- _Task instructions_
According to the state machine feature comparison, in which language are actions optional?

- _Passage to read_
***
Feature Comparison

A quick look at what machines offer what functionality, across the 16 most popular FSMs on NPM at the time of writing. Updates and extensions are encouraged.

Definitions and a change link follow the tables.

 

 

Definitions

By section:

 

 

States

The bread and butter of a state machine - the states that the machine is permitted to occupy. It's hard to understand what a state machine that didn't support states would actually be. On a traffic light, we probably have red, yellow, green, and off.

Transitions

A machine that supports transitions allows you to specify which state to move to directly. Almost all machines support transitions. A handful of machines do not (usually by only supporting actions instead.) These are often called go, switch, change, state, set, or assign.

Actions

Actions are things that can be done, from a given state. These are distinct from transitions, which specify the end goal, by being a label specifying what's being done, instead; since these are also not part of the input or output alphabets, these are effectively a layer of indirection on behavior. What's useful here is the names can be repeated from different starting points. To progress in our traffic light without actions, we need to know what color we're on to ask for the successor by title; with actions, we can just teach each color the idea of next. Actions are sometimes called tasks, raise, signal, event, or do. In some machines these are mandatory; in FSL they are optional.

Data

Data is the difference between a Mealy and a Moore machine - data support means you can track more than just states. In a vending machine, having no data means you need states for every valid sum of coin values (one for five cents, one for ten cents, etc;) having data means you just track a number for what's already contained. Some machines call this context, or occasionally input.

TypeScript data

We say the machine supports TypeScript data if the machine's data object type is customizable, is exposed to TypeScript, and can be enforced by TypeScript. In this way, the machine's data is fully part of the TypeScript system.
***
- _Recorded information_

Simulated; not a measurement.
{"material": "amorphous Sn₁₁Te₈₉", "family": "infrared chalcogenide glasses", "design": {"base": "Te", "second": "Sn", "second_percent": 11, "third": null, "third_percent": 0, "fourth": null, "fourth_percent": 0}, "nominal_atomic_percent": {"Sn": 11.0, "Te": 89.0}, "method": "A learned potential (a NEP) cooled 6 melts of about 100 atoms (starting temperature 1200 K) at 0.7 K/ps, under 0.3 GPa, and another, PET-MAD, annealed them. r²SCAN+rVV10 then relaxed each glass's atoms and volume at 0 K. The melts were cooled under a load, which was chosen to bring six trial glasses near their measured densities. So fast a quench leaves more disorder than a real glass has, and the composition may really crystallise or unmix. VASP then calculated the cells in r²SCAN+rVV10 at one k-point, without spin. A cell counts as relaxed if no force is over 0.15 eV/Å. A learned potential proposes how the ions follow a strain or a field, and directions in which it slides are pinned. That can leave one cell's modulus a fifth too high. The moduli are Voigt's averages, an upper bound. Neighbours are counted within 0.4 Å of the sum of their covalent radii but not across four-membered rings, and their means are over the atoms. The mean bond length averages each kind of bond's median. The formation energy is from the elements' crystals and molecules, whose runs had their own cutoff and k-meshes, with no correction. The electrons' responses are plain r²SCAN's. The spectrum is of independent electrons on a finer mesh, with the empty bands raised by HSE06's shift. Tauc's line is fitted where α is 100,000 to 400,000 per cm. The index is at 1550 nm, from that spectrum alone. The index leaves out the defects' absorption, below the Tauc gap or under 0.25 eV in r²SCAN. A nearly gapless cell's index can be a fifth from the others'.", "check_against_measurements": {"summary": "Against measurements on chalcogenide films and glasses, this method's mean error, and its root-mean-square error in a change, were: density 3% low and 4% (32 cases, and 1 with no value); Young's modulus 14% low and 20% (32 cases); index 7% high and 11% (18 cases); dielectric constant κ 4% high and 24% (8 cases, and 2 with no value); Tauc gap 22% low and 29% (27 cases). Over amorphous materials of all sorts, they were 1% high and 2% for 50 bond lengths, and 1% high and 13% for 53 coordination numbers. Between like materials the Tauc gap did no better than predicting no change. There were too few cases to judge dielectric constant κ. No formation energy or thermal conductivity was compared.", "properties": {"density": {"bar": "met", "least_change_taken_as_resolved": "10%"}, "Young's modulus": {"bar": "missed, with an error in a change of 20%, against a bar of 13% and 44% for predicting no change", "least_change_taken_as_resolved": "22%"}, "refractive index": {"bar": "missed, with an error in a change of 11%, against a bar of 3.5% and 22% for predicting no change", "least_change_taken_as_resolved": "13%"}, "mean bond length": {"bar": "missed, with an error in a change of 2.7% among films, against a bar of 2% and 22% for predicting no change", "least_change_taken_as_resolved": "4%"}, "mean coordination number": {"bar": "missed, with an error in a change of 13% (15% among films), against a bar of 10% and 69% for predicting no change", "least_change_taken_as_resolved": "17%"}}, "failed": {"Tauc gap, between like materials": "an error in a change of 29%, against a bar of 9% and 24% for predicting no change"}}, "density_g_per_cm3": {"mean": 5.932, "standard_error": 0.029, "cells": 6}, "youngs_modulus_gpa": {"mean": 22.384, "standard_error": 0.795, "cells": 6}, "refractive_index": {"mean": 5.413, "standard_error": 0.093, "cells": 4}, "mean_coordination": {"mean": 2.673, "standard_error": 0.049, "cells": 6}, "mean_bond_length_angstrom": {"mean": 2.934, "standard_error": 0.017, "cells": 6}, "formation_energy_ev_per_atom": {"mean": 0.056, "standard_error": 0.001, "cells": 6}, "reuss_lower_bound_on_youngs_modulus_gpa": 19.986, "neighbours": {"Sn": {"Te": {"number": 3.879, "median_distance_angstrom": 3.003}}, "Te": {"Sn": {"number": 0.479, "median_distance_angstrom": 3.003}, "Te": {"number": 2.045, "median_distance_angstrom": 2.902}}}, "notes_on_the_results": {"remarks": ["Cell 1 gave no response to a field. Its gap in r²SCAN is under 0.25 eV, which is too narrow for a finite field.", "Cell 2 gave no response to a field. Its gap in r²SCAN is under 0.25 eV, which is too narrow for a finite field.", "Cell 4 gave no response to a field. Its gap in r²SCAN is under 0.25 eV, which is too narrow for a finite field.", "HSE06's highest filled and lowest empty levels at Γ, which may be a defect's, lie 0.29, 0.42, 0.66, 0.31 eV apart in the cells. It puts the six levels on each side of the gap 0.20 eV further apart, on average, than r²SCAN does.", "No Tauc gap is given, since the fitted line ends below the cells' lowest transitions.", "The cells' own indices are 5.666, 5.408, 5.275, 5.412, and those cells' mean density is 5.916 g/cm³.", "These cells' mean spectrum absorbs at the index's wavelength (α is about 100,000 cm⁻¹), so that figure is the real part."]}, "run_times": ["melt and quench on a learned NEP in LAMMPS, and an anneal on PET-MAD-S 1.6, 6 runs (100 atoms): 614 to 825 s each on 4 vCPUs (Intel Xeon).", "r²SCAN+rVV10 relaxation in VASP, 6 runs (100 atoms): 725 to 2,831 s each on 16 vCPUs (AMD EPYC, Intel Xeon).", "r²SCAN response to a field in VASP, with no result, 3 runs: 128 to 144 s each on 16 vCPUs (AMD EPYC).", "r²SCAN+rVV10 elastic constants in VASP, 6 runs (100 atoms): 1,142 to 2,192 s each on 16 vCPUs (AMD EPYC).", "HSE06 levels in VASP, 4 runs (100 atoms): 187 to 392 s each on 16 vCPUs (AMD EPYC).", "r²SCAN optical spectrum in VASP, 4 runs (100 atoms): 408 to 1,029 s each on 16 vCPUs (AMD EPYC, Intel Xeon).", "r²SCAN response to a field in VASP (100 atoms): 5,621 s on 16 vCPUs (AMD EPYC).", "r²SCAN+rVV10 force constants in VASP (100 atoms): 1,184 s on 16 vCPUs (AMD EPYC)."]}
***
- _Solved problem_
FSL